I was speaking to a denomination several weeks ago and a pastor asked me how many people we had in our church. I responded, “324.” He looked at me strange as if I had said something weird. “Wow, you know the exact number?” He asked.
“Well of course. How else are you supposed to shepherd people? If you don’t know them or their names, or the issues in their life, I don’t think you can actually do more than preach at them.”
As I pondered his curiosity over my ability to “know the sheep” in our ministry environment it brings up a lot of serious issues I think every pastor must come to terms with.
The big issue is related to the main call we all have from God. “To Make Disciples.” I’ve learned over 20 years of church leadership and church consulting, that many pastors have no real interest in making one of these. That is a person who is transformed by the gospel of Jesus and who allows Christ to overwhelm and invade every aspect of their lives. I find that we most often settle for drawing followers, fans, attenders, and churchgoers, but these do not fit inside the definition or ideal of what we know Jesus meant.
Disciples are essentially apprentices and therefore will require massive amounts of time and friendship to see transformation happen. When I look at the lives of our 324, almost every person has significant life issues that keep them from gospel transformation. Every pastor wants their church to be “missional,” but you don’t just get your small groups to go on mission. You don’t just start preaching missional sermons and see the church change. The reality is that people can’t go on mission or even function inside a missional community unless they have quite a bit of life transformation in process. Some don’t know how to relate with non-Christians, some have no functional marriage, some have no clue how to parent their screaming kids, most are in debt, sexually perplexed, socially awkward and mired in deep social insecurity and on and on and on. Apprenticeship that takes time, real time! And your church, your missional communities, your small groups will only be as missionally functional as the people become functional.

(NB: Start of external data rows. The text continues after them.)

Simulation summary

LiMgPtSb (space group F4̄3m), Mg_Li⁰, supercell size: 32 atoms by r2SCAN → N(E) within ~0.4 eV of EF 0.207 states/eV per atom
ClIK₂O₆ (space group Pm) by MACE-MPA-0 (machine-learned potential) → GH 7.97 GPa, VRH Young's modulus 20.46 GPa, ω_max(Γ) of the simulation cell 902.0 cm-1, isotropic Poisson ratio (VRH) 0.283, isotropic aggregate VP 3.095 km/s, polycrystalline transverse sound velocity 1.703 km/s
layered perovskite strontium orthotitanate, Pb_Ti, substituted fraction x = 1/5 by HSE06 → calculated largest Eg near the Fermi energy 4.046 eV, calculated energy gap between occupied and unoccupied states 4.046 eV; vs measured: undoped Sr2TiO4 (I4/mmm): band gap 3.52 eV (powder, 295 K, diffuse reflectance)
CrSiTe₃ (chromium silicon telluride) (space group R3̄), free-standing 2D crystal, 2L by rSCAN → maximum atom-resolved spin moment 3.311 μB
NiAs-type aluminum phosphide(101̄0) slab (space group P6₃/mmc), 18.6 Å thin film by PET-OMat-S (machine-learned potential) → surface energy per unit area 0.90 J m⁻²
F₆K₃La(010) slab (space group C2/m), 6.7 Å thin film by HISS+SOC → ionisation energy 9.34 eV
LaRhSn5 (space group P4/mmm), neutral Rh-on-La antisite, 28-atom cell by optB86b-vdW → N(E) within ~0.4 eV of EF 0.460 states/eV per atom
VMo6 (space group R-3m), (0001) surface, 18.8 Å film by HSE06 → calculated energy band gap 0.00 eV
Ir₈W(001) slab (space group I4/mmm), 7.7 Å thin film by HISS (remark: doubtful: it includes the strain energy of another functional's geometry) → surface energy per unit area 3.97 J m⁻²
MnHgTe2 (space group R-3m), (11-20) surface, 3.8 Å film by HSE06 → electron affinity χ 4.00 eV
Y3AlO (space group R-3m), Sn substituting for Al, 1 in 7 by PBEsol → N(E) within ~0.4 eV of EF 0.605 states/eV per atom
Al₅As₅GaP (space group R3), Al_As⁰ (site 2 of 3), 24-atom supercell, elemental reference states by r2SCAN → defect formation enthalpy ΔHf 3.83 eV
Al₂AsInP₂(100) slab (space group I4̄m2), 6.0 Å thin film by r²SCAN+D4 → electron affinity χ 4.84 eV
TiMo2RuN4 (space group P-3m1), F substituting for N (next to 3 Mo and 3 Ru), 1 in 16 by HSE06 → N(E) within ~0.4 eV of EF 0.337 states/eV per atom
Ba2AgB2O6 (space group C2/m), neutral Ag vacancy, 66-atom cell, from the pure elements by HSE06 (remark: doubtful: it includes the strain energy of another functional's geometry) → defect formation enthalpy ΔHf 0.65 eV
As₂Ca₂Pt, (001)-oriented film, thickness ≈ 10 Å, indices referred to the ordered cell, P substituted for the outermost As by r2SCAN → work function φ 4.09 eV
Ag2CdSnTe2SSe (space group P1) by r2SCAN → energy at which optical absorption first reaches 10 per micrometre 1.509 eV, reflectance at 589 nm 26.15 %, index of refraction at 589 nm 2.857, optical constant k at λ = 589 nm 0.773, index of refraction at 193 nm 1.741, optical constant k at λ = 193 nm 1.980
ordered SrSe₀.₂₅Te₀.₇₅ (space group Cmmm) by r2SCAN → E_f -2.11 eV per atom
F₆FeY, free-standing 2D crystal by HSE12 → electron affinity χ 5.00 eV
AlFe₂Mn (space group F4̄3m) by PBEsol (remark: doubtful) → N(E) within ~0.4 eV of EF 0.872 states/eV per atom, spin polarization ratio near the Fermi energy 16.63 %, maximum atom-resolved spin moment 2.178 μB
Hf₃InTi₂(010) slab (space group Cmmm), 6.6 Å thin film by SOGGA → N(E) within ~0.2 eV of EF 2.092 states/eV per atom
Cd₃Mg₃S₂Se₄ (space group P3m1), Al_Cd (next to 3 S and 1 Se), substituted fraction x = 1/12 by PBEsol (remark: doubtful: the moment doesn't fit the electron count, so bands are partly filled on this k-mesh) → net spin magnetic moment per cell 0.556 μB, maximum atom-resolved spin moment 0.035 μB
Mg₆Sr₂Zn₃(101̄0) slab (space group P6̄2m), 7.4 Å thin film by HSE12s → work function φ 3.20 eV
Co₂Cu₂Ni₃ (space group I4mm), V_Co⁰ (next to 4 Co and 8 Ni), 35-atom supercell, elemental reference states by r2SCAN → defect formation enthalpy ΔHf 1.75 eV
C₃La₂MoW (space group Cm) by PBEsol (remark: without LO-TO splitting) → highest optical phonon frequency at Γ 679 cm-1
Pb₄S₅Se₂Sn₃ (space group Cm), Pb_Sn⁰ (site 1 of 3), supercell size: 42 atoms by rev-vdW-DF2 (remark: doubtful: the cells may differ in a second way, such as a distortion that only some of them made, so their differences needn't come from the stated change) → calculated energy gap between occupied and unoccupied states 0.138 eV
ordered SrMg₀.₅Zn₀.₅(110) slab (space group Fm3̄m), 11.2 Å thin film by SevenNet-0 (machine-learned potential) → surface energy per unit area 0.23 J m⁻²
Au₂U(101̄0) slab (space group P6/mmm), 8.3 Å thin film by GAM (remark: not the ground state) → work function φ 4.49 eV
AsBi₂Hf₄P (space group P3̄m1), Hfᵢ⁰, 32-atom supercell, elemental reference states by PBEsol → defect formation enthalpy ΔHf 4.05 eV
beta-strontium orthosilicate, Ba_Sr (8-fold site), substituted fraction x = 1/8 by PBEsol+D3(BJ) → calculated largest Eg near the Fermi energy 4.471 eV, calculated energy gap between occupied and unoccupied states 4.471 eV
SiS2 (space group P21/c), Pd substituting for Si, 1 in 12 by r²SCAN+rVV10 (remark: doubtful: it includes the strain energy of another functional's geometry) → substitution energy E_sub 3.39 eV
Au₂NiSb₆ (space group P3̄1m), Xeᵢ⁰, supercell size: 27 atoms by r²SCAN+SOC → N(E) within ~0.4 eV of EF 0.418 states/eV per atom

There are no short cuts to gospel transformation. Jesus spent 30 years living in the neighborhood before he even started the formal process of preparing a people to carry on his mission. Even during his three years of focused mission, he grabbed just a handful to pour his life into. Books have been written on the method of apprenticeship Jesus used and we’d all be wise to stop reading magazines that tout the “fastest growing churches.” It simply isn’t real kingdom growth. Argue if you want, but any pastor with real stories will confirm, growth takes time, time takes people, and true shepherding is about knowing your sheep, walking with the sheep, and it’s a kingdom slug in through the mud that is what Jesus is after.